[Work to be completed]:
Check each line below for the word "cell", and copy those that have it.

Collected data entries

Relaxed structures: Sr2HfSnO6

In Sr2HfSnO6, every Sr atom was replaced by Mg, Ba or Pb. Each began in the structure of Sr2HfSnO6, and the atoms and the lattice relaxed within its symmetry.

Mg2HfSnO6 (P4/mmm), unstable to distortion according to a learned potential, relaxed in PBEsol (GPAW):
{"group": "P4/mmm", "cell": {"a": 4.033, "c": 7.993}, "sites": [["Hf", "1c", 0.5, 0.5, 0], ["Mg", "2g", 0, 0, 0.2569], ["O", "2e", 0, 0.5, 0.5], ["O", "2f", 0, 0.5, 0], ["O", "2h", 0.5, 0.5, 0.2535], ["Sn", "1d", 0.5, 0.5, 0.5]]}

Mg2HfSnO6 (P4/mmm), unstable to distortion according to a learned potential, relaxed in PBE (VASP):
{"group": "P4/mmm", "cell": {"a": 4.06, "c": 8.052}, "sites": [["Hf", "1c", 0.5, 0.5, 0], ["Mg", "2g", 0, 0, 0.2549], ["O", "2e", 0, 0.5, 0.5], ["O", "2f", 0, 0.5, 0], ["O", "2h", 0.5, 0.5, 0.252], ["Sn", "1d", 0.5, 0.5, 0.5]]}

Pb2HfSnO6 (P4/mmm), unstable to distortion according to a learned potential, relaxed in PBEsol (GPAW):
{"group": "P4/mmm", "cell": {"a": 4.11, "c": 8.141}, "sites": [["Hf", "1c", 0.5, 0.5, 0], ["O", "2e", 0, 0.5, 0.5], ["O", "2f", 0, 0.5, 0], ["O", "2h", 0.5, 0.5, 0.2528], ["Pb", "2g", 0, 0, 0.2534], ["Sn", "1d", 0.5, 0.5, 0.5]]}

Pb2HfSnO6 (P4/mmm), unstable to distortion according to a learned potential, relaxed in PBE (VASP):
{"group": "P4/mmm", "cell": {"a": 4.143, "c": 8.213}, "sites": [["Hf", "1c", 0.5, 0.5, 0], ["O", "2e", 0, 0.5, 0.5], ["O", "2f", 0, 0.5, 0], ["O", "2h", 0.5, 0.5, 0.2514], ["Pb", "2g", 0, 0, 0.2527], ["Sn", "1d", 0.5, 0.5, 0.5]]}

[Answer for this exercise]:
{"group": "P4/mmm", "cell": {"a": 4.033, "c": 7.993}, "sites": [["Hf", "1c", 0.5, 0.5, 0], ["Mg", "2g", 0, 0, 0.2569], ["O", "2e", 0, 0.5, 0.5], ["O", "2f", 0, 0.5, 0], ["O", "2h", 0.5, 0.5, 0.2535], ["Sn", "1d", 0.5, 0.5, 0.5]]}
{"group": "P4/mmm", "cell": {"a": 4.06, "c": 8.052}, "sites": [["Hf", "1c", 0.5, 0.5, 0], ["Mg", "2g", 0, 0, 0.2549], ["O", "2e", 0, 0.5, 0.5], ["O", "2f", 0, 0.5, 0], ["O", "2h", 0.5, 0.5, 0.252], ["Sn", "1d", 0.5, 0.5, 0.5]]}
{"group": "P4/mmm", "cell": {"a": 4.11, "c": 8.141}, "sites": [["Hf", "1c", 0.5, 0.5, 0], ["O", "2e", 0, 0.5, 0.5], ["O", "2f", 0, 0.5, 0], ["O", "2h", 0.5, 0.5, 0.2528], ["Pb", "2g", 0, 0, 0.2534], ["Sn", "1d", 0.5, 0.5, 0.5]]}
{"group": "P4/mmm", "cell": {"a": 4.143, "c": 8.213}, "sites": [["Hf", "1c", 0.5, 0.5, 0], ["O", "2e", 0, 0.5, 0.5], ["O", "2f", 0, 0.5, 0], ["O", "2h", 0.5, 0.5, 0.2514], ["Pb", "2g", 0, 0, 0.2527], ["Sn", "1d", 0.5, 0.5, 0.5]]}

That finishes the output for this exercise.